Just as with the ability to specifiy certain directives for certain engines in robots.txt.
Correct me if I'm wrong but strictly speaking there is no allow: directive for robots.txt, only disallow:
SEO Blog Jan 23rd, 2008 at 12:56
Didn't know about this tag. But seems very usefull. I alse downloaded your grease monkey script to be sure that pages where I place my links on have no x-robot nofollow header ;). And it's also very usefull to detect in time that you blocked your entire site :).
Thx!
Baby Chloe Jan 23rd, 2008 at 19:06
Hi Joost, what are you thoughts on getting people to do link exchanges with a 'links' page and then for that page sending via php, a x-robots noindex nofollow header.

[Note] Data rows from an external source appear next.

DFT results

At the transition-state theory on r2SCAN+rVV10 level, the reaction [C4H9O3P]H* + MoF6 → [C4H9O3P]MoF5* + HF at a full inhibitor layer of butylphosphonic acid (bound by BuPO3H2 → PC4H10O3* + ½ H2; 5.6 per nm²) on TiN (100), bare (surface cell area 1.78 nm², p = 10 Pa) (remark: not checked against measurements; from a constrained structure, not a true saddle; its electronic state is in doubt; the adsorbed precursor is ionized, so this holds only at about one per cell; with estimated vibrations) shows an E_a(from adsorbed state, 400 °C) in the Arrhenius rate law of 3.83 eV, a log10 of the pre-exponential factor for the reaction from the adsorbed state in s⁻¹ at 400 °C of 10.8 and a log10 of the rate constant from the adsorbed state in s⁻¹ at 400 °C of -17.9.
At the transition-state theory on ωB97M-V//r2SCAN+rVV10 level, the reaction O-H* + Hf(OtBu)4 → O-Hf(OtBu)3* + tBuOH (Hf(OtBu)4 = tetrakis(tert-butoxo)hafnium) at a full inhibitor layer of butanethiol (bound by BuSH + OH* → C4H9S* + H2O; 3.3 per nm²), less one molecule per cell, on a-HfO2 slab with 6.7 surface OH per nm² (surface cell area 1.19 nm², p = 10 Pa) (remark: not checked against measurements; an unconfirmed saddle; crowded by its periodic images; one patch of a glass that a learned potential made; with estimated vibrations) shows an E_a(from adsorbed state, 250 °C) in the Arrhenius rate law of 0.14 eV and a log10 of the rate constant from the adsorbed state in s⁻¹ at 250 °C of 9.0.
According to transition-state theory on optB88-vdW//r2SCAN+rVV10, the reaction RuO4 → RuO4* (in which the surface's Si-N bond parts) at a full inhibitor layer of CF3COOH (bound by CF3COOH + NH2* → C2O2F3* + NH3; 3.4 per nm²) on a-Si3N4 with an areal density of 4.3 per nm² for NH2 and 4.3 per nm² for NH (surface cell area 1.16 nm², p = 10 Pa) (remark: not checked against measurements; from a constrained structure, not a true saddle; its edge-sharing tetrahedra may be unusually reactive; one patch of a glass that a learned potential made; the slab has a lower form; with estimated vibrations) has an E_a(from adsorbed state, 250 °C) in the Arrhenius rate law of 3.70 eV, a log10 of the rate constant from the adsorbed state in s⁻¹ at 250 °C of -23.3 and a log10 of the reaction probability at 250 °C of -33.7.
At the transition-state theory on rev-vdW-DF2//r2SCAN+rVV10 level, the reaction SiMe2(nOct)(NMe2) → C12H28NSi* + H* (by C-H scission; SiMe2(nOct)(NMe2) = (dimethylamino)dimethyl(octyl)silane) on bare Cu(111) slab (surface cell area 1.48 nm², p = 10 Pa) (remark: this method missed its lab check on sticking probabilities; crowded by its periodic images) shows an E_a(from adsorbed state, 250 °C) in the Arrhenius rate law of 1.14 eV, a log10 of the rate constant from the adsorbed state in s⁻¹ at 250 °C of 1.2, a lg(k_rev/s⁻¹), T = 250 °C of 5.9 and a log10 of the reaction probability at 250 °C of -6.4.
At the transition-state theory on rev-vdW-DF2//r2SCAN+rVV10 level, the reaction O-H* + Ru(tmm)(CO)3 → O-Ru(CO)3(tmm·H)* (Ru(tmm)(CO)3 = tricarbonyl(trimethylenemethane)ruthenium) at a full inhibitor layer of (dimethylamino)trimethylsilane (bound by SiMe3(NMe2) + H* → SiC3H9* + C2H7N; 3.4 per nm²), less one molecule per cell, on a-TiO2 slab with 4.1 surface OH per nm² (surface cell area 1.46 nm², p = 10 Pa) (remark: not checked against measurements; one patch of a glass that a learned potential made; with estimated vibrations) shows an E_a(from adsorbed state, 250 °C) in the Arrhenius rate law of 0.66 eV, a log10 of the rate constant from the adsorbed state in s⁻¹ at 250 °C of 4.9, a lg(k_rev/s⁻¹), T = 250 °C of 4.2 and a log10 of the forward rate per site in s⁻¹ at 250 °C, ignoring the reverse reaction of -4.5.
According to transition-state theory on optB88-vdW//r2SCAN+rVV10, the reaction Hf(OiPr)4 → C12H27HfO4* + H* (by C-H scission; Hf(OiPr)4 = tetraisopropoxohafnium) at a full inhibitor layer of acetic acid (bound by AcOH → C2H3O2* + ½ H2; 7.4 per nm²) on bare W(110) slab (surface cell area 1.48 nm², p = 10 Pa) (remark: not checked against measurements; from a constrained structure, not a true saddle; the inhibitors move aside, over an unknown barrier; with estimated vibrations) has an E_a(from adsorbed state, 250 °C) in the Arrhenius rate law of 4.33 eV, a log10 of the rate constant from the adsorbed state in s⁻¹ at 250 °C of -32.0 and a log10 of the reaction probability at 250 °C of -41.8.
According to transition-state theory on r2SCAN+rVV10, the reaction C5H7O2* + H2 → Hacac + H* at a full inhibitor layer of acetylacetone (enol) (bound by Hacac + OH* → C5H7O2* + H2O; 3.0 per nm²) on hydroxylated monoclinic ZrO2(-111) with 4.5 bridging OH nm⁻² (surface cell area 1.33 nm², p = 10 Pa) (remark: this method missed its lab check on layers' densities and losses) has an E_a(from adsorbed state, 250 °C) in the Arrhenius rate law of 2.29 eV, a log10 of the pre-exponential factor for the reaction from the adsorbed state in s⁻¹ at 250 °C of 11.8, a log10 of the rate constant from the adsorbed state in s⁻¹ at 250 °C of -10.3, a lg(k_rev/s⁻¹), T = 250 °C of 11.3, an Arrhenius activation energy for desorption of the gaseous product at 250 °C of 0.71 eV and a log10 of the attempt frequency for desorption of the volatile product in s⁻¹ at 250 °C of 19.0.
According to transition-state theory on optB88-vdW//r2SCAN+rVV10, the reaction [C2H5O]* + MoF6 → F* + [C2H5O]MoF5 at a full inhibitor layer of ethanol (bound by EtOH + OH* → C2H5O* + H2O; 3.4 per nm²) on a-SiO2 slab with 4.1 surface OH per nm² (surface cell area 1.45 nm², p = 10 Pa) (remark: not checked against measurements; one patch of a glass that a learned potential made; the slab has a lower form; with estimated vibrations) has an E_a(from adsorbed state, 400 °C) in the Arrhenius rate law of 0.88 eV, a log10 of the rate constant from the adsorbed state in s⁻¹ at 400 °C of 4.7, a lg(k_rev/s⁻¹), T = 400 °C of 1.4 and a log10 of the reaction probability at 400 °C of -8.0.
At the transition-state theory on r2SCAN+rVV10 level, the reaction HfCp(NMe2)3 → C11H22HfN3* + H* (by C-H scission; HfCp(NMe2)3 = (cyclopentadienyl)tris(dimethylamido)hafnium) at a full inhibitor layer of C6H6 (bound by C6H6 → C6H6*; 2.5 per nm²) on bare Ru(0001) slab (surface cell area 1.57 nm², p = 10 Pa) (remark: not checked against measurements; the inhibitors move aside, over an unknown barrier; with estimated vibrations) shows an E_a(from adsorbed state, 250 °C) in the Arrhenius rate law of 1.60 eV, a log10 of the pre-exponential factor for the reaction from the adsorbed state in s⁻¹ at 250 °C of 8.4, a log10 of the rate constant from the adsorbed state in s⁻¹ at 250 °C of -7.1 and a log10 of the reaction probability at 250 °C of -19.3.
At the transition-state theory on r2SCAN+rVV10 level, the reaction [C2H5O]* + MoOCl4 → Cl* + [C2H5O]MoOCl3 at a full inhibitor layer of ethanol (bound by EtOH + OH* → C2H5O* + H2O; 5.4 per nm²) on a-Al2O3 slab with 7.2 surface OH per nm² (surface cell area 1.11 nm², p = 10 Pa) (remark: not checked against measurements; from a constrained structure, not a true saddle; one patch of a glass that a learned potential made; the slab has a lower form; with estimated vibrations) shows an E_a(from adsorbed state, 400 °C) in the Arrhenius rate law of 0.30 eV, a log10 of the pre-exponential factor for the reaction from the adsorbed state in s⁻¹ at 400 °C of 12.8, a log10 of the rate constant from the adsorbed state in s⁻¹ at 400 °C of 10.6, a lg(k_rev/s⁻¹), T = 400 °C of 8.6 and a log10 of the reaction probability at 400 °C of -3.2.
At the transition-state theory on HSE06-D3(BJ)//r2SCAN+rVV10 level, the reaction O-H* + Ru(EtCp)2 → O-Ru(EtCp)* + EtCpH (Ru(EtCp)2 = bis(ethylcyclopentadienyl)ruthenium) at a full inhibitor layer of acetylacetone (enol) (bound by Hacac + OH* → C5H7O2* + H2O; 3.1 per nm²), less one molecule per cell, on a-Ta2O5 slab with 4.7 surface OH per nm² (surface cell area 1.27 nm², p = 10 Pa) (remark: not checked against measurements; a lower path may exist; one patch of a glass that a learned potential made; the slab has a lower form; with estimated vibrations) shows an E_a(from adsorbed state, 250 °C) in the Arrhenius rate law of 2.58 eV, a log10 of the rate constant from the adsorbed state in s⁻¹ at 250 °C of -12.8, a lg(k_rev/s⁻¹), T = 250 °C of 2.0 and a log10 of the reaction probability at 250 °C of -20.5.
At the transition-state theory on rev-vdW-DF2//r2SCAN+rVV10 level, the reaction O-H* + Hf(NMe2)4 → O-Hf(NMe2)3* + HNMe2 (Hf(NMe2)4 = tetrakis(dimethylamido)hafnium) at a full inhibitor layer of 3-hexyne (bound by hexyne + H* → C6H11*; 2.8 per nm²), less one molecule per cell, on model native oxide of Cu: Cu2O(100), bridging OH coverage 5.6 per nm² (surface cell area 1.43 nm², p = 10 Pa) (remark: not checked against measurements; with estimated vibrations) shows an E_a(from adsorbed state, 250 °C) in the Arrhenius rate law of 0.68 eV, a log10 of the rate constant from the adsorbed state in s⁻¹ at 250 °C of 2.1, a lg(k_rev/s⁻¹), T = 250 °C of 5.2 and a log10 of the reaction probability at 250 °C of -11.2.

First-principles data

rev-vdW-DF2+SOC run on CrRh2Sn [I4/mmm], uniaxial strain ε = +2% along [110] finished: electronic density of states near the Fermi level (within about 0.4 eV) = 0.669 states/eV per atom, max. atomic spin moment ms = 2.861 Bohr magnetons, max. abs. orbital moment on a single atom = 0.023 Bohr magnetons
HSE06 run on Sr4Ir4CdInSi2 [I4mm] finished: electronic density of states near the Fermi level (within about 0.4 eV) = 0.327 states/eV per atom
LDA run on MnCoB [Ima2] finished: electronic density of states near the Fermi level (within about 0.4 eV) = 0.927 states/eV per atom, spin polarization around the Fermi energy = 21.94 %, max. atomic spin moment ms = 1.749 Bohr magnetons
PBEsol run on La10MgCd [I4/mmm] finished: electronic density of states near the Fermi level (within about 0.4 eV) = 1.360 states/eV per atom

r2SCAN+rVV10 predicts that C$_{12}$H$_{22}$O$_2$ [P2$_1$] has a Bader partial charge averaged over C sites of 0.08 e, a Bader partial charge averaged over H sites of 0.07 e and a Bader partial charge averaged over O sites of -1.21 e.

First-principles data

| Formula | Space group | Theory | Result |
|---|---|---|---|
| IBr | Cmcm, orthorhombic | r²SCAN+D4 | binding energy of chains 71 meV/Å |
| C₄H₃ON | P-1, triclinic | r²SCAN+rVV10 | binding energy of chains 123 meV/Å |
| Bi2IBr | C2/m | r²SCAN+D4 | binding energy of chains 206 meV/Å; binding energy of chains without the dispersion term 78 meV/Å |
| NiTl₂Se₂ | Pbam, orthorhombic | r²SCAN+rVV10 | binding energy of chains 549 meV/Å |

ωB97M-V//ωB97X-D3(BJ) run on gas-phase dissociative electron attachment e⁻ + Cu(hfac) → Cu + hfac⁻, hfac: hexafluoroacetylacetonato (remark: not checked against measurements) finished: thermochemical threshold at 0 K = -0.23 eV
ωB97M-V//ωB97X-D3(BJ) run on fragmentation of an isolated C2F3 molecule into CF2⁻ and CF upon electron attachment, parent molecule: trifluorovinyl radical (remark: not checked against measurements) finished: thermochemical threshold at 0 K = 2.52 eV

Computed values

Crystal	Symmetry	System	Theory	Remark	ω_max(Γ) [cm-1]
NaAg4Cl5	I4/mmm	+1.5% uniaxial strain along [001]	DFT (PBEsol)	without LO-TO splitting	210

{"compound": "Ag2Hg", "space_group": "P6/mmm", "method": "DFT-PBE", "E_f [eV/atom]": 0.09}
{"compound": "Sc2Ge2S5", "space_group": "P-3m1", "method": "DFT (LDA)", "reciprocal of the direction-averaged inverse hole effective mass [m0]": 0.465, "Voigt–Reuss–Hill shear modulus [GPa]": 30.68, "E_VRH [GPa]": 77.46, "elastic modulus C11 [GPa]": 128.9, "elastic modulus C12 [GPa]": 34.76}
{"compound": "MAX-phase Mo2GaC", "system": "-2.4% equibiaxial strain in (0001)", "method": "DFT-PBEsol", "remark": "doubtful", "energy difference ΔE with respect to the unstrained lattice [meV per atom]": 10.26}
{"compound": "ordered Ge1.5Si1.5N4", "space_group": "R3, No. 146", "method": "DFT-PBE", "theoretical lowest direct band-gap energy E_dir [eV]": 2.802}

At the r²SCAN with HSE06 band edges level, a hydrogen interstitial in olivine-type Mg₂GeS₄ shows a charge-state transition level (+/-) referenced to the VBM of 2.29 eV and a charge-state transition level (+/-) under the CBM of 1.20 eV.
At the r²SCAN+rVV10 with HSE06 band edges level, a vacant oxygen site in C₈H₇KO₂S in #14 (site 4e at 0.1 0.06 0.66) shows a charge-state transition level (2+/+) referenced to the VBM of 0.33 eV, a charge-state transition level (2+/+) under the CBM of 3.98 eV, a charge-state transition level (+/0) referenced to the VBM of 1.69 eV, a charge-state transition level (+/0) under the CBM of 2.62 eV, a charge-state transition level (0/-) referenced to the VBM of 3.40 eV and a charge-state transition level (0/-) under the CBM of 0.90 eV.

Calculated properties

Within DFT (PBEsol), InGa4PAs4 (R3m) is found to have a c<sub>44</sub> of 34.57 GPa, a Poisson's ratio (Voigt–Reuss–Hill average) of 0.257, an empirically estimated Vickers hardness of 5.902 GPa, a speed of sound (longitudinal, polycrystalline) of 4.802 km s⁻¹, a polycrystalline shear wave velocity of 2.745 km s⁻¹ and a Θ<sub>D</sub> (elastic) of 318.4 K.
Cd<sub>2</sub>ZnSeTe<sub>2</sub> (I-4m2, tetragonal) was studied in PET-MAD-S 1.6 (machine-learned potential), where its c<sub>44</sub> equals 25.37 GPa, its Poisson's ratio (Voigt–Reuss–Hill average) equals 0.315, its speed of sound (longitudinal, polycrystalline) equals 3.488 km s⁻¹, its polycrystalline shear wave velocity equals 1.813 km s⁻¹ and its Θ<sub>D</sub> (elastic) equals 192.7 K.
Within PET-OMat-S (machine-learned potential), SrB<sub>2</sub>C<sub>2</sub> (I4/mcm, tetragonal) is found to have a c<sub>44</sub> of 49.72 GPa, a Poisson's ratio (Voigt–Reuss–Hill average) of 0.215, a speed of sound (longitudinal, polycrystalline) of 8.048 km s⁻¹, a polycrystalline shear wave velocity of 4.851 km s⁻¹ and a Θ<sub>D</sub> (elastic) of 697.4 K.
Within EAM (force field), Ti3Co2Cu (P-3m1) is found to have a c<sub>44</sub> of 31.59 GPa, a Poisson's ratio (Voigt–Reuss–Hill average) of 0.384, a speed of sound (longitudinal, polycrystalline) of 5.143 km s⁻¹, a polycrystalline shear wave velocity of 2.229 km s⁻¹ and a Θ<sub>D</sub> (elastic) of 308.5 K.
SrInP (P4/nmm, tetragonal) was studied in PET-MAD-S 1.6 (machine-learned potential), where its c<sub>44</sub> equals 20.29 GPa, its Poisson's ratio (Voigt–Reuss–Hill average) equals 0.234, its speed of sound (longitudinal, polycrystalline) equals 4.010 km s⁻¹, its polycrystalline shear wave velocity equals 2.362 km s⁻¹ and its Θ<sub>D</sub> (elastic) equals 253.1 K.
Hf<sub>6</sub>Zn<sub>7</sub> (R-3m, rhombohedral) was studied in SevenNet-0 (machine-learned potential), where its c<sub>44</sub> equals 24.01 GPa, its Poisson's ratio (Voigt–Reuss–Hill average) equals 0.379, its speed of sound (longitudinal, polycrystalline) equals 3.437 km s⁻¹, its polycrystalline shear wave velocity equals 1.519 km s⁻¹ and its Θ<sub>D</sub> (elastic) equals 196.9 K.
IrPtSn<sub>4</sub> (P4/mmm, tetragonal) was studied in PET-MAD-S 1.6 (machine-learned potential), where its c<sub>44</sub> equals 30.69 GPa, its Poisson's ratio (Voigt–Reuss–Hill average) equals 0.347, its speed of sound (longitudinal, polycrystalline) equals 3.567 km s⁻¹, its polycrystalline shear wave velocity equals 1.727 km s⁻¹ and its Θ<sub>D</sub> (elastic) equals 206.2 K.
Sr<sub>2</sub>BiSbO<sub>6</sub> (R3, rhombohedral) was studied in DFT (PBEsol), where its c<sub>44</sub> equals 47.10 GPa, its largest normal-mode wavenumber at the simulation cell's Brillouin-zone center equals 645.5 1/cm, its Poisson's ratio (Voigt–Reuss–Hill average) equals 0.324, its speed of sound (longitudinal, polycrystalline) equals 4.924 km s⁻¹, its polycrystalline shear wave velocity equals 2.515 km s⁻¹ and its Θ<sub>D</sub> (elastic) equals 336.4 K.
ordered Hg<sub>0.5</sub>Mg<sub>0.5</sub>Se (I-42d, tetragonal) was studied in DFT (PBEsol), where its c<sub>44</sub> equals 21.13 GPa, its Poisson's ratio (Voigt–Reuss–Hill average) equals 0.366, its speed of sound (longitudinal, polycrystalline) equals 3.436 km s⁻¹, its polycrystalline shear wave velocity equals 1.577 km s⁻¹ and its Θ<sub>D</sub> (elastic) equals 175.3 K.
Within PET-OMat-S+D3(BJ) (machine-learned potential), Hf<sub>2</sub>PtNiSi<sub>2</sub> (R3m, rhombohedral) is found to have a c<sub>44</sub> of 86.50 GPa, a Poisson's ratio (Voigt–Reuss–Hill average) of 0.292, a speed of sound (longitudinal, polycrystalline) of 5.160 km s⁻¹, a polycrystalline shear wave velocity of 2.799 km s⁻¹ and a Θ<sub>D</sub> (elastic) of 361.6 K.
ordered K<sub>0.5</sub>Na<sub>0.5</sub>SrBr<sub>3</sub> (R3, rhombohedral) was studied in PET-OMAD-S (machine-learned potential), where its c<sub>44</sub> equals 7.66 GPa, its Poisson's ratio (Voigt–Reuss–Hill average) equals 0.351, its speed of sound (longitudinal, polycrystalline) equals 2.789 km s⁻¹, its polycrystalline shear wave velocity equals 1.335 km s⁻¹ and its Θ<sub>D</sub> (elastic) equals 136.0 K.
Within MACE-MPA-0 (machine-learned potential), RuNbO<sub>4</sub> (P-42<sub>1</sub>m, tetragonal) is found to have a c<sub>44</sub> of 69.94 GPa, a Poisson's ratio (Voigt–Reuss–Hill average) of 0.355, a speed of sound (longitudinal, polycrystalline) of 7.322 km s⁻¹, a polycrystalline shear wave velocity of 3.468 km s⁻¹ and a Θ<sub>D</sub> (elastic) of 514.1 K.
PbSb<sub>2</sub>O<sub>6</sub> (P-31m, trigonal) was studied in DFT (r2SCAN), where its c<sub>44</sub> equals 41.26 GPa, its Poisson's ratio (Voigt–Reuss–Hill average) equals 0.304, its speed of sound (longitudinal, polycrystalline) equals 5.011 km s⁻¹, its polycrystalline shear wave velocity equals 2.660 km s⁻¹ and its Θ<sub>D</sub> (elastic) equals 361.2 K.
Within MACE-MPA-0 (machine-learned potential), SrPtTeO<sub>6</sub> (P312, trigonal) is found to have a c<sub>44</sub> of 31.95 GPa, a Poisson's ratio (Voigt–Reuss–Hill average) of 0.309, a speed of sound (longitudinal, polycrystalline) of 4.851 km s⁻¹, a polycrystalline shear wave velocity of 2.549 km s⁻¹ and a Θ<sub>D</sub> (elastic) of 345.4 K.
Within MACE-MPA-0 (machine-learned potential), BaPtPdAl<sub>2</sub> (Cmme, orthorhombic) is found to have a c<sub>44</sub> of 36.18 GPa, a Poisson's ratio (Voigt–Reuss–Hill average) of 0.329, a speed of sound (longitudinal, polycrystalline) of 3.777 km s⁻¹, a polycrystalline shear wave velocity of 1.906 km s⁻¹ and a Θ<sub>D</sub> (elastic) of 228.4 K.
Within DFT (PBEsol), ScPdNiGa (F-43m, cubic) is found to have a c<sub>44</sub> of 57.05 GPa, a Poisson's ratio (Voigt–Reuss–Hill average) of 0.382, a speed of sound (longitudinal, polycrystalline) of 4.949 km s⁻¹, a polycrystalline shear wave velocity of 2.163 km s⁻¹ and a Θ<sub>D</sub> (elastic) of 298.3 K.
TiVSn (I4/mmm, tetragonal) was studied in PET-MAD-S 1.6 (machine-learned potential), where its c<sub>44</sub> equals 52.24 GPa and its Poisson's ratio (Voigt–Reuss–Hill average) equals 0.323.
Pd<sub>4</sub>Ni<sub>5</sub> (I4/mmm, tetragonal) was studied in EAM (force field), where its c<sub>44</sub> equals 74.85 GPa, its Poisson's ratio (Voigt–Reuss–Hill average) equals 0.355, its speed of sound (longitudinal, polycrystalline) equals 4.583 km s⁻¹, its polycrystalline shear wave velocity equals 2.171 km s⁻¹ and its Θ<sub>D</sub> (elastic) equals 310.4 K.
Within SevenNet-0 (machine-learned potential), Sr<sub>2</sub>MgNiIn<sub>6</sub> (P-3m1, trigonal) is found to have a c<sub>44</sub> of 11.00 GPa, a Poisson's ratio (Voigt–Reuss–Hill average) of 0.367, a speed of sound (longitudinal, polycrystalline) of 3.026 km s⁻¹, a polycrystalline shear wave velocity of 1.387 km s⁻¹ and a Θ<sub>D</sub> (elastic) of 156.2 K.
MgPb<sub>4</sub>S<sub>2</sub>Se<sub>3</sub> (R3m, rhombohedral) was studied in PET-OMat-S (machine-learned potential), where its c<sub>44</sub> equals 34.01 GPa, its Poisson's ratio (Voigt–Reuss–Hill average) equals 0.295, its speed of sound (longitudinal, polycrystalline) equals 3.316 km s⁻¹, its polycrystalline shear wave velocity equals 1.789 km s⁻¹ and its Θ<sub>D</sub> (elastic) equals 198.4 K.
Within MACE-MPA-0 (machine-learned potential), Ba2CuSi2O7 (P-421m) is found to have a c<sub>44</sub> of 31.85 GPa, a Poisson's ratio (Voigt–Reuss–Hill average) of 0.300, a speed of sound (longitudinal, polycrystalline) of 5.328 km s⁻¹, a polycrystalline shear wave velocity of 2.847 km s⁻¹ and a Θ<sub>D</sub> (elastic) of 376.9 K.
TiNb2CN2 (I4/mmm) was studied in MACE-MPA-0 (machine-learned potential), where its c<sub>44</sub> equals 45.36 GPa, its Poisson's ratio (Voigt–Reuss–Hill average) equals 0.349, its speed of sound (longitudinal, polycrystalline) equals 7.622 km s⁻¹, its polycrystalline shear wave velocity equals 3.673 km s⁻¹ and its Θ<sub>D</sub> (elastic) equals 558.5 K.
RbAgI<sub>2</sub> (I-4m2, tetragonal) was studied in SevenNet-0 (machine-learned potential), where its c<sub>44</sub> equals 3.94 GPa, its Poisson's ratio (Voigt–Reuss–Hill average) equals 0.344, its speed of sound (longitudinal, polycrystalline) equals 2.069 km s⁻¹, its polycrystalline shear wave velocity equals 1.008 km s⁻¹ and its Θ<sub>D</sub> (elastic) equals 97.76 K.
ordered Cs<sub>0.5</sub>Na<sub>0.5</sub>Li<sub>2</sub>Bi (P3m1, trigonal) was studied in PET-MAD-S 1.6+D3(BJ) (machine-learned potential), where its c<sub>44</sub> equals 4.38 GPa, its largest normal-mode wavenumber at the simulation cell's Brillouin-zone center equals 375.6 1/cm and its Poisson's ratio (Voigt–Reuss–Hill average) equals 0.229.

Calculations on ScGeSbTe4 [I-4m2, tetragonal] with LDA yield a formation energy of -0.39 eV/atom.

Calculations on ordered KBeAs0.5Sb0.5 [P-6m2, hexagonal] with PBE+D3(BJ) yield a theoretical smallest direct gap of 0.742 eV.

Would google consider my site to have a huge influx of one way links ?
Chloe.
Joost de Valk Jan 23rd, 2008 at 19:45
Chloe: that sounds like a black idea :-)
Sebastian Jan 23rd, 2008 at 20:52
Chloe, when you add a "nofollow" to the "noindex" X-Robots-Tag you're fine with Google. But then, why trade links at all?
Sint Jan 24th, 2008 at 11:08
Because the people you exchange these links with won't know you are nofollowing them?
quasigoal Feb 12th, 2008 at 12:02
Joost, interesting blog, useful! I've subscribed the feed. :0)
Greetings from Italy.
John S. Britsios Mar 21st, 2008 at 16:37
Google have indexed anchor links i.e http://www.example.com/example/example.html#post100
Is there a X-Robots workaround in the htaccess for that, since I cannot get rid of them in their Webmaster Tools URL removal tool?
R. Richard Hobbs Mar 25th, 2008 at 18:19
howbout the notion of using noindex,follow (or maybe noindex just by itself so (hopefully) you dont get penalised for dupe content, but allow the Googlebot (or other spider) make the most of all the linky love? Would also seem to take care of a problem of say, finding your feed your highest ranked page? (i.e. instead of disallow: for /feed/ use noindex,follow???)
Thanks for any thoughts or ideas.
Brett Jul 1st, 2008 at 19:30
Hi,
You asked if MSNBot supported X-Robots tags. They do. Read the blog post
5ubliminal Jul 11th, 2008 at 01:06
I'd take a look at the page linked here in my comment. You've got all you need there to put your link exchange partners our of business.
Crawler Detection + X-Robots-Tag = Undetectable Link
LoveHate !If crawler detection is in place no greasy script will do anything. And when someone is smart enough to implement this, he goes all the way. So ... no greasy countermeasures!